Exercise objective:
List every person who is labeled "Attorney" in the court opinion on the Scheidler suit.

Passage:
Start of Block

Case ID: f3d_750/html/0696-01.html
Source: Caselaw Access Project
Author: {"author": "EASTERBROOK, Circuit Judge.", "license": "Public Domain", "url": "https://static.case.law/"}
Date Created: 2024-08-24T03:29:51.129683

NATIONAL ORGANIZATION FOR WOMEN, INC., et al., Plaintiffs-Appellants, v. Joseph M. SCHEIDLER, et al., Defendants-Appellees.
    No. 13-2197.
    United States Court of Appeals, Seventh Circuit.
    Argued April 18, 2014.
    Decided April 29, 2014.
    
      Laura Kleinman, Attorney, Robinson, Curley & Clayton, P.C., Chicago, IL, for Plaintiffs-Appellants.
    Ariel Lavinbuk, Attorney, Mark T. Standi, Attorney, Robbins, Russell, Englert, Orseck & Untereiner, Washington, DC, Jason R. Craddock, Sr., Attorney, Chicago, IL, for Defendants-Appellees.
    Before BAUER, EASTERBROOK, and HAMILTON, Circuit Judges.
   EASTERBROOK, Circuit Judge.

This suit began 28 years ago and has been to the Supreme Court three times. National Organization for Women, Inc. v. Scheidler, 510 U.S. 249, 114 S.Ct. 798, 127 L.Ed.2d 99 (1994); Scheidler v. National Organization for Women, Inc., 537 U.S. 393, 123 S.Ct. 1057, 154 L.Ed.2d 991 (2003); Scheidler v. National Organization for Women, Inc., 547 U.S. 9, 126 S.Ct. 1264, 164 L.Ed.2d 10 (2006). All defendants who stuck it out to the end (some settled) prevailed across the board. They applied for costs under 28 U.S.C. § 1920 and were awarded most of what they sought — but not until District Judge Coar held the re-quest under advisement for three years and then retired, after which the case was transferred to District Judge Norgle. He awarded a total $63,391.45, modest for a suit that entailed discovery, a long trial, many motions in the district court, and appellate proceedings that span a generation. The costs amount to less than $2,300 per year of litigation.

End of Block

Exercise data:
Start of Block

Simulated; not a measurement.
{"formula": "Zn4SeS3", "space_group": "P-43m", "property": "lattice thermal conductivity", "of": {"temperature_K": 300}, "method": {"name": "the phonons' Boltzmann equation with three-phonon, four-phonon and isotope scattering, and wave-like tunnelling between branches, on forces from r²SCAN", "program": "The DFT code, phono3py 4.13 and FourPhonon 1.3, with our own scripts for the force constants", "known_error": "In our test of r²SCAN near 300 K on 44 crystals that are bonded in three dimensions, it lay typically 13% above single crystals' measured values and 50% above polycrystals', and one in ten was off by a factor of 2."}, "notes": ["The conductivity is the ordered model's. Scattering by disorder is left out, so the disordered alloy's may be several times lower, above all where it mixes unlike masses.", "The conductivity is a mean over directions, for the perfect lattice as it is at 0 K, whether or not that survives to this temperature.", "The force constants were fitted to the forces in 78 randomly displaced supercells, with Born charges found by perturbation theory with r²SCAN.", "The strongest bonds set the cubic forces' share, which says little of a loosely held atom.", "The carriers' medians are weighted by the heat that each mode carries, and that of the free path needn't be the product of the other two. These medians follow whichever modes still carry the heat, so more scattering can raise them.", "Branches are counted from the lowest at each wavevector.", "The phonons' mesh has 1,331 wavevectors, and a listed mode's share of the heat is that of all its equivalent wavevectors together. The modes nearest Γ also stand for the longer waves that the mesh misses, so their shares, and those of the lowest frequencies, depend on the mesh.", "Tunnelling between branches is in the conductivity, and is left out of the shares of the heat and of the medians. Tunnelling isn't calculated again for any figure in grains, with one isotope or without four-phonon scattering.", "The grains' walls are taken to scatter every phonon.", "Wavevectors q are in the reciprocal axes of the conventional cell.", "The remaining notes are on the crystal's structure and ground state.", "The gap in r²SCAN is typically 20 to 30% too narrow, by our tests."], "structure": {"cell": {"a": 5.459}, "sites": [["Zn", "4e", 0.2563, 0.2563, 0.2563], ["Se", "1a", 0, 0, 0], ["S", "3c", 0, 0.5, 0.5]], "relaxed_in": "r²SCAN", "starting_structure": "an ordered model of a disordered alloy, made by putting other elements into a structure from the Materials Project or the Crystallography Open Database and relaxing it with the learned potential PET-OMat"}, "values": {"conductivity_W_per_m_K": 21, "isotopically_pure_conductivity_W_per_m_K": 22, "conductivity_in_100_nm_grains_W_per_m_K": 7.1, "lattice_thermal_diffusivity_mm2_per_s": 11, "isochoric_heat_capacity_MJ_per_m3_K": 1.86, "heat_carriers": {"median_free_path_nm": 320, "median_speed_km_per_s": 2.8, "median_lifetime_ps": 86, "percent_of_heat_capacity_that_carries_half_the_heat": 0.57}, "frequency_below_which_heat_is_carried_cm-1": {"50%": 45, "90%": 84}, "percent_of_heat_by_frequency_cm-1": {"0 to 20": 11, "20 to 40": 27, "40 to 60": 31, "60 to 80": 19, "80 to 100": 5, "100 to 120": 2, "over 120": 5}, "percent_of_heat_by_branch": {"1": 32, "2": 24, "3": 32, "4": 1, "5": 2, "6": 1, "7 to 24": 8}, "modes_that_carry_the_most_heat": [{"branch": 3, "at": "q = (1/11, 0, 0)", "equivalent_wavevectors": 6, "frequency_cm-1": 27, "speed_km_per_s": 4.8, "lifetime_ps": 420, "percent_of_heat": 9.5}, {"branch": 3, "at": "q = (1/11, 1/11, 0)", "equivalent_wavevectors": 12, "frequency_cm-1": 41, "speed_km_per_s": 5.1, "lifetime_ps": 160, "percent_of_heat": 7.3}, {"branch": 3, "at": "q = (2/11, 1/11, 0)", "equivalent_wavevectors": 24, "frequency_cm-1": 62, "speed_km_per_s": 4.7, "lifetime_ps": 78, "percent_of_heat": 4.6}, {"branch": 1, "at": "q = (1/11, 1/11, 0)", "equivalent_wavevectors": 12, "frequency_cm-1": 17, "speed_km_per_s": 2.1, "lifetime_ps": 520, "percent_of_heat": 3.9}, {"branch": 1, "at": "q = (2/11, 1/11, 0)", "equivalent_wavevectors": 24, "frequency_cm-1": 30, "speed_km_per_s": 2.9, "lifetime_ps": 170, "percent_of_heat": 3.9}, {"branch": 2, "at": "q = (1/11, 0, 0)", "equivalent_wavevectors": 6, "frequency_cm-1": 17, "speed_km_per_s": 3.0, "lifetime_ps": 400, "percent_of_heat": 3.7}, {"branch": 1, "at": "q = (1/11, 0, 0)", "equivalent_wavevectors": 6, "frequency_cm-1": 17, "speed_km_per_s": 3.0, "lifetime_ps": 400, "percent_of_heat": 3.7}, {"branch": 3, "at": "q = (1/11, 1/11, 1/11)", "equivalent_wavevectors": 8, "frequency_cm-1": 54, "speed_km_per_s": 5.3, "lifetime_ps": 100, "percent_of_heat": 3.0}], "heat_capacity_weighted_anharmonic_linewidth_percent_of_frequency": 1.5, "cubic_forces_at_classical_thermal_displacements_percent_of_harmonic": 21, "four_phonon_percent_of_heat_carrying_phonons_scattering": 15, "tunnelling_percent_of_conductivity": 1}, "ground_state": {"method": "r²SCAN", "program": "dft", "energy_above_hull_meV_per_atom": 8, "magnetic_order": "none"}, "notes_on_the_results": {"notes": ["The conductivity would be 18% higher without four-phonon scattering, and 1% lower in the relaxation-time approximation.", "Our own correction for the longest sound waves, which phono3py's mesh samples poorly, gives 14% of the conductivity.", "A separate calculation of its harmonic spectrum, by frozen waves, found no imaginary mode at its own wavevectors."]}, "run_times": {"this_property": ["Drawing of randomly displaced supercells: 1 s on 4 vCPUs (Intel Xeon).", "r²SCAN single point, 48 runs: from 7 s (32 atoms, 18 k-points) to 14 s (40 atoms, 12 k-points) on 16 vCPUs (AMD EPYC), summing to 8.3 min.", "r²SCAN single point, 34 runs: from 12 s (24 atoms, 9 k-points) to 58 s (32 atoms, 12 k-points) on 4 vCPUs, summing to 16 min.", "r²SCAN DFPT permittivity and Born charges with their ground state (8 atoms, 5×5×5 k-mesh, 5×5×5 k-mesh for the density and further k-points of its own for the field's response): 14 s on 4 vCPUs (AMD EPYC).", "phono3py and FourPhonon, phonon Boltzmann transport with three-phonon scattering and randomly sampled four-phonon processes, after a fit of force constants to given forces (8 atoms, 1,331 three-phonon q-points): 61 s on 16 vCPUs (AMD EPYC).", "Together these used 3.5 vCPU-hours."]}}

End of Block

Answer to this task:
- Laura Kleinman
- Ariel Lavinbuk
- Mark T. Standi
- Jason R. Craddock, Sr.